The listing underlines the well known fact that the electronic limit order book won. There are no market maker exchanges of note any more. This is a serious problem for academic finance as a lot of our intuition is still rooted in the old world of market makers. I see a striking contrast between the importance of market makers in the finance literature and their irrelevance in the real world. The only game in town is the anonymous limit order book market, and academic finance is weak on it.
If you add up the two Chinese exchanges, there is more activity than the two Indian exchanges. In 2012, the two Chinese exchanges added up to 1861 million transactions, which went up sharply (by 31.25%) to 2442 million transactions in 2013. The two Indian exchanges, in contrast, added up to 1762 million transactions in 2012 but grew by only 1.81% to 1793 million transactions in 2013. In 2013, the two Chinese exchanges added up to a trading intensity that was 36% greater than India. If Shenzen and Shanghai keep up their blistering growth, and NSE stays at low growth, then by 2015 or so, NSE will be displaced from the #1 slot. The question mark for China lies in establishing something like the Indian Financial Code and the rule of law.

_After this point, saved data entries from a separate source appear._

Computed values

* surface-bound CH2CHC on PtSi (011) in the b < a < c axis setting, Si-terminated: rev-vdW-DF2 net charge of the adsorbed species by Bader analysis -1.36 e, adsorption-induced work function change at a coverage of one adsorbate per 1.58 nm² -0.32 eV, largest harmonic frequency of the adsorbed species 3009 cm-1
* OH-terminated m-ZrO2(-111) (4.5 bridging OH nm⁻²), surface Zr atom (bonded to 6 O, and to S of the adsorbate; 1.2 Å below the adsorbate-free surface's top heavy atom) beside reacted MeSH (split into CH3S (on Zr) and H (on O)), 0.75 nm⁻² coverage: PBEsol ΔSCF on r²SCAN+rVV10 geometries (remark: its lab check passed, but had no case like this; other products may be lower; less sure for a transition metal in a compound) EB(Zr 3d5/2) − EB(substrate Zr 3d5/2) -0.07 eV
* self-diffusion of Al along the fcc Al Σ9[1-10](221) STGB: r2SCAN meta-GGA (remark: this method missed its lab check) Arrhenius activation energy for diffusion along [1-10], including any point-defect formation term 0.88 eV, Arrhenius activation energy for diffusion along [11-4], including any point-defect formation term 0.88 eV, activation energy in the easiest direction minus the bulk value -0.63 eV
* gaseous TiEtCl2, name: dichloro(ethyl)titanium: ωB97X-D3(BJ) Hirshfeld atomic charge of Ti 0.44 e, Hirshfeld charge of the ethyl ligand -0.01 e, Hirshfeld charge q(Cl) per atom -0.21 e, spin population (Hirshfeld) of the titanium atom 0.95, Hirshfeld spin population of the C2H5 ligand 0.04, Hirshfeld spin population on each Cl atom 0.00
* H-containing amorphous SiBCN (8 at.% H, simulated as Si28B24N54C8H10), reaction Si-N + NH3 → Si-NH2 + H-N of one molecule with one Si-N bond, at one 1.74 Å bond picked as typical, with the attacked Si bonded to 4 N, and the leaving N to 1 B and 2 Si at angles of 116° and 121° to the bond, in the product: r²SCAN+rVV10 (remark: the glass is a bond-switching model; other bonds change too; the attacked bond doesn't fully break) Bader charge on the attacked Si atom 3.10 e, Bader charge q(N) of the leaving atom -2.08 e, AIM charge on the nitrogen atom from the reactant molecule -1.57 e, net Bader charge on the transferring H 0.48 e
* amorphous Al2O3 film surface with an areal OH density of 7.2/nm², WCl5 adsorbed on a full inhibitor layer of acetylacetone (enol) (bound by Hacac + OH* → C5H7O2* + H2O; 3.6 per nm²), less one molecule per cell,, supercell area of 1.11 nm²: transition-state theory on r²SCAN+rVV10 (remark: not checked against measurements; one patch of a glass that a learned potential made; the slab has a lower form; with estimated vibrations) kB T² d ln k_des/dT for molecular desorption at 400 °C 1.13 eV, log10(A_des / s⁻¹) for molecular desorption at 400 °C 18.1, base-10 logarithm of the rate constant for desorption of the intact molecule in s⁻¹ at 250 °C 7.1, base-10 logarithm of the rate constant for desorption of the intact molecule in s⁻¹ at 400 °C 9.6, base-10 logarithm of the rate constant for desorption of the intact molecule in s⁻¹ at 550 °C 11.1
* the gas-phase dissociative ionization e⁻ + Ni(CO)3(NH3) → Ni(CO)3⁺ + NH3 + 2 e⁻: B2GP-PLYP-D3(BJ)//ωB97X-D3(BJ) (remark: not checked against measurements; the double hybrid and the other functionals disagree) thermodynamic threshold energy at 0 K 10.60 eV
* anatase polymorph of TiO2 with 1 Al and 1 V incorporated substitutionally at Ti sites for every 8 formula units, lowest-energy config. found, stress σ = 0, s.g. P2, ideal anatase axes a ≤ b: PBEsol on r²SCAN+rVV10 geometries (remark: this method missed its lab check) optical dielectric constant along the a axis 6.68, electronic dielectric constant ε∞ along b 6.68, ε∞ (E ∥ c) 6.37
* LuSi [Cmcm], interstitial Lu: r2SCAN meta-GGA (remark: this method missed its lab check on diffusion in compounds; its lowest form is Lu on Si's site plus Si interstitial) migration energy along the c axis 1.29 eV, activation energy for diffusion along c (formation + migration), stoichiometric crystal at 300 °C 7.96 eV, Em (∥ c) from the lowest metastable minimum on the path 1.18 eV
* amorphous In-Ga-Zn oxide (In:Ga:Zn = 2:1:3), In atom (with a share of the trapped electrons; neighbours O at 2.12, 2.12, 2.17 and 2.21 Å; nearest metal Ga at 2.83 Å; 1.94 Å from the defect) at an O vacancy (charge 0; the missing O was bonded to 1 In, 2 Ga and 1 Zn; nearest metals Ga at 1.5 Å, In at 1.9 Å, Zn at 2.0 Å, Ga at 2.4 Å and In at 3.2 Å): LAK on r²SCAN geometries (remark: such values missed their lab check, which had only other elements; a learned potential made the glass) ¹¹⁵In quadrupole coupling C_Q (eQV_zz/h) 187 MHz, electric-field-gradient (EFG) asymmetry η 0.41
* FSG (SiOF) with 7 at.% F (modeled as Si36F8O68), reaction Si-O + NH3 → Si-NH2 + H-O of one molecule with one Si-O bond, single typical site: bond length 1.62 Å, Si under attack with 4 O neighbors, departing O with 2 Si neighbors and a bond angle of 142°: rev-vdW-DF2 on r²SCAN+rVV10 geometries (remark: not checked against measurements; the glass is a bond-switching model; other bonds change too) initial-state energy (molecule next to the bond) referenced to the free gas and the bare glass -0.26 eV
* the aqueous oxidation of the Ge-Si bond of Ge(GeH3)2(OH)-SiH3 (a cluster model of SiGe) by peracetic acid, 3 further explicit waters, etchant at 1 mol/L, multistep oxidation: ωB97M-V/SMD//B3LYP-D4 (remark: this method missed its lab check; the vibrations don't confirm a saddle) ΔE_elec of TS1 (Si-O formation) vs. separated reactants 6.9 kJ/mol
* TiN(111) slab capped by a complete O plane in place of the next N plane, with one O–H bond per three capping O atoms, surface Ti atom (bonded to 3 O, and to Cl of the adsorbate; 0.6 Å above the adsorbate-free surface's top heavy atom) beside adsorbed atomic Cl, 1.08 nm⁻² coverage: PBEsol ΔSCF on r²SCAN+rVV10 geometries (remark: its lab check passed, but had no case like this; an idealized termination; its calibration, in a metal, may not carry over; a bond of the surface opens) Ti 2p3/2 BE (vs. EF, one-point calibration to experiment) 455.65 eV
* Cu(111)-adsorbed Si(CH3)3(OC(CF3)(CHC(CF3)(O))): rev-vdW-DF2 minimum adsorbate–surface C–Cu distance 2.08 angstrom, minimum adsorbate–surface O–Cu distance 2.10 angstrom, maximum C-Si bond length within the adsorbate 1.87 angstrom, intramolecular Si–O bond length of the adsorbed species 1.73 angstrom, maximum O-C bond length within the adsorbate 1.42 angstrom, largest C-C bond length inside the adsorbate 1.53 angstrom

This ranking implies that NSE is a great lab for doing research. It is now a bigger exchange than the NYSE and NASDAQ by number of transactions. In addition, liquidity in the US is fragmented across numerous trading venues, which makes is much harder to understand what is going on. In contrast, the order flow for spot and derivatives is largely consolidated. If one can marshal data for NSE and BSE there is 100% coverage. There is no OTC trading and no dark pools. In fact, if a stock is not on the stock derivatives list, it is essentially impossible to take a leveraged position on it. This makes India a clean laboratory where the working of an equity market can be understood.

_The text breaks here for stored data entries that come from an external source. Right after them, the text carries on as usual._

Calculations on Fd-3m Si_(1−x)Te_x with x = 1.85% (9.2×10²⁰ substitutional Te atoms per cm³) (periodic array of neutral dopants, at the undoped r2SCAN lattice, no spin-orbit coupling) with TASK on r²SCAN geometries (remark: not checked against measurements) yield a number of free electrons per dopant of 2.
Calculations on bulk InAs (F-43m) in which 1.56% of the indium sites are occupied by silicon (impurity density 2.8×10²⁰ cm⁻³) (periodic array of neutral dopants, at the undoped r2SCAN+rVV10 lattice, no spin-orbit coupling) with LAK on r²SCAN geometries (remark: not checked against measurements) yield a number of free electrons per dopant of 1.
With TASK on r²SCAN geometries, we obtain for InGaZnO4 (R3m) with Ti on 6.25% of the Ga sites (7.7×10²⁰ cm⁻³) (crystal with Ga and Zn in separate layers, periodic array of neutral dopants, at the undoped r2SCAN lattice, no spin-orbit coupling) (remark: not checked against measurements; one dopant per cell can't show mixed charge states; dopant states pin the Fermi level, so the carrier count is an estimate) a number of free electrons per dopant of 0.88.
With LAK on r²SCAN geometries, we obtain for Fd-3m Ge_(1−x)As_x with x = 0.463% (2.0×10²⁰ substitutional As atoms per cm³) (periodic array of neutral dopants, at the undoped r2SCAN lattice, no spin-orbit coupling, conduction band edge taken at L) (remark: not checked against measurements) a number of free electrons per dopant of 1.
Calculations on Si3Ge (space group P-4m2) with substitutional P occupying 3.12% of the Ge sublattice (3.8×10²⁰ atoms/cm³) (ordered alloy, periodic array of neutral dopants, at the undoped r2SCAN lattice, no spin-orbit coupling) with TASK on r²SCAN geometries (remark: not checked against measurements) yield a number of free electrons per dopant of 1.
Calculations on InGaZnO4 (R3m) with Zr on 11.1% of the Ga sites (1.4×10²¹ cm⁻³) (crystal with Ga and Zn in separate layers, periodic array of neutral dopants, at the undoped r2SCAN lattice, no spin-orbit coupling) with TASK on r²SCAN geometries (remark: not checked against measurements) yield a number of free electrons per dopant of 1.
With r2SCAN meta-GGA, we obtain for 3C-SiC:Te (F-43m, [Te] = 1.5×10²¹ cm⁻³, 3.12% of Si sites) (periodic array of neutral dopants, at the undoped r2SCAN lattice, site symmetry -43m, no spin-orbit coupling) (remark: not checked against measurements; another form is close in energy, and other methods may prefer it) a number of free electrons per dopant of 2.
With TASK on r²SCAN geometries, we obtain for InGaZnO4:Ge (R3m) at a doping concentration of 7.7×10²⁰ cm⁻³ (6.25% of Zn replaced) (crystal with Ga and Zn in separate layers, periodic array of neutral dopants, at the undoped r2SCAN lattice, no spin-orbit coupling) (remark: not checked against measurements) a number of free electrons per dopant of 2.
Calculations on 4H-SiC:Sb (P63mc, [Sb] = 1.3×10²¹ cm⁻³, 2.78% of Si sites) (periodic array of neutral dopants, site beside 4 C (quasi-cubic), at the undoped r2SCAN lattice, site symmetry 3m, no spin-orbit coupling) with r2SCAN meta-GGA (remark: not checked against measurements; another form is close in energy, and other methods may prefer it) yield a number of free electrons per dopant of 1.
With TASK on r²SCAN geometries, we obtain for the P63mc phase of ZnO incorporating 1.2×10²¹ H atoms per cm³ in place of 2.78% of its O atoms (periodic array of neutral dopants, at the undoped r2SCAN lattice, site symmetry 3m, no spin-orbit coupling) (remark: not checked against measurements; another form is close in energy, and other methods may prefer it) a number of free electrons per dopant of 1.
With LAK on r²SCAN geometries, we obtain for Sb-substituted SiGe (F-43m, Ge-site dopant fraction 6.25%, dopant concentration 1.5×10²¹ cm⁻³) (ordered alloy, periodic array of neutral dopants, at the undoped r2SCAN lattice, no spin-orbit coupling) (remark: not checked against measurements) a number of free electrons per dopant of 1.
Calculations on antimony-doped Si3Ge (P-4m2) containing 7.5×10²⁰ cm⁻³ of substitutional Sb_Ge (6.25% of that sublattice) (ordered alloy, periodic array of neutral dopants, at the undoped r2SCAN lattice, no spin-orbit coupling) with HSE06 on r²SCAN geometries (remark: not checked against measurements) yield a number of free electrons per dopant of 1 and a calculated band gap of the undoped host of 0.908 eV.
Calculations on Fd-3m Si_(1−x)As_x with x = 1.56% (7.7×10²⁰ substitutional As atoms per cm³) (periodic array of neutral dopants, at the undoped r2SCAN lattice, no spin-orbit coupling) with r2SCAN meta-GGA (remark: not checked against measurements) yield a number of free electrons per dopant of 1.
Calculations on Fd-3m Si_(1−x)Te_x with x = 1.56% (7.7×10²⁰ substitutional Te atoms per cm³) (periodic array of neutral dopants, at the undoped r2SCAN lattice, no spin-orbit coupling) with r2SCAN meta-GGA (remark: not checked against measurements) yield a number of free electrons per dopant of 2.
Calculations on InGaZnO4 (R3m) with Ge on 25% of the Ga sites (3.1×10²¹ cm⁻³) (crystal with Ga and Zn in separate layers, periodic array of neutral dopants, at the undoped r2SCAN lattice, no spin-orbit coupling) with TASK on r²SCAN geometries (remark: not checked against measurements) yield a number of free electrons per dopant of 1.
Calculations on 1.5×10²¹ cm⁻³ Bi-doped Si3Ge (P-4m2 host, Si-site dopant fraction 4.17%) (ordered alloy, periodic array of neutral dopants, site beside 2 Si and 2 Ge, at the undoped r2SCAN lattice, site symmetry mm2, no spin-orbit coupling) with TASK on r²SCAN geometries (remark: not checked against measurements; another form is close in energy, and other methods may prefer it) yield a number of free electrons per dopant of 1.
With LAK on r²SCAN geometries, we obtain for the P63mc phase of ZnO incorporating 2.6×10²¹ Ti atoms per cm³ in place of 6.25% of its Zn atoms (periodic array of neutral dopants, at the undoped r2SCAN lattice, no spin-orbit coupling) (remark: not checked against measurements; one dopant per cell can't show mixed charge states; dopant states pin the Fermi level, so the carrier count is an estimate) a number of free electrons per dopant of 0.87.
Calculations on 3C-SiC:Sb (F-43m, [Sb] = 3.0×10²¹ cm⁻³, 6.25% of C sites) (periodic array of neutral dopants, at the undoped r2SCAN lattice, no spin-orbit coupling) with r2SCAN meta-GGA (remark: not checked against measurements) yield a number of free electrons per dopant of 1.
Calculations on 3C-SiC (F-43m) at a substitutional Sb doping level of 4.5×10²⁰/cm³ (0.926% of C sites) (periodic array of neutral dopants, at the undoped r2SCAN lattice, no spin-orbit coupling) with TASK on r²SCAN geometries (remark: not checked against measurements) yield a number of free electrons per dopant of 1.
With r2SCAN meta-GGA, we obtain for bulk GaAs (F-43m) in which 1.56% of the gallium sites are occupied by germanium (impurity density 3.4×10²⁰ cm⁻³) (periodic array of neutral dopants, at the undoped r2SCAN lattice, no spin-orbit coupling) (remark: not checked against measurements) a number of free electrons per dopant of 1.
Calculations on bulk InAs (F-43m) in which 1.56% of the indium sites are occupied by germanium (impurity density 2.8×10²⁰ cm⁻³) (periodic array of neutral dopants, at the undoped r2SCAN+rVV10 lattice, no spin-orbit coupling) with TASK on r²SCAN geometries (remark: not checked against measurements) yield a number of free electrons per dopant of 1.
Calculations on bulk InAs (F-43m) in which 1.56% of the arsenic sites are occupied by tellurium (impurity density 2.8×10²⁰ cm⁻³) (periodic array of neutral dopants, at the undoped r2SCAN+rVV10 lattice, no spin-orbit coupling) with LAK on r²SCAN geometries (remark: not checked against measurements) yield a number of free electrons per dopant of 1.
With LAK on r²SCAN geometries, we obtain for H-doped β-Ga2O3 (C2/m, 1.67% of O sites substituted, 9.5×10²⁰ cm⁻³) (periodic array of neutral dopants, site beside 3 Ga (1 of them tetrahedral), at the undoped r2SCAN lattice, site symmetry m, no spin-orbit coupling) (remark: not checked against measurements; another form is close in energy, and other methods may prefer it) a number of free electrons per dopant of 1.
Calculations on the P6₃mc phase of GaN with 1.39% of its gallium atoms replaced by tin (6.1×10²⁰ cm⁻³) (periodic array of neutral dopants, at the undoped r2SCAN lattice, no spin-orbit coupling) with TASK on r²SCAN geometries (remark: not checked against measurements) yield a number of free electrons per dopant of 1.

The US is the ideal lab for understanding what happens when liquidity is fragmented; research projects focusing on fragmentation of liquidity should be done using US data.
The heart of the action in modern exchanges is algorithmic trading. I see one world for the really big exchanges where on average there are over 200 trades/s with peaks of over 10,000 trades/s, and another world for all other exchanges. There is one cadre of finance and IT folks, spread all over the world, who are building these hairy systems around the top exchanges. If you setup a conversation on algorithmic trading between the folks in Bombay, New York, Korea and China, they'd have a lot to say to each other. A new world of financial firms is going to emerge, where a common set of finance & IT skills are deployed across the four locations.
A very large number of transactions yields economies of scale. It is not surprising that the charges in India are low by world standards. This is a competitive advantage in the production of transaction services. If India makes the right moves on the policy bottlenecks, a greater fraction of India-related activity will come to India, and India can be a platform for trading global products. The competitive advantage of NSE and the algorithmic firms surrounding NSE comes from a combination of world class transaction intensity but low revenues/trade. This forces exchanges and algorithmic firms in India to be more intelligent.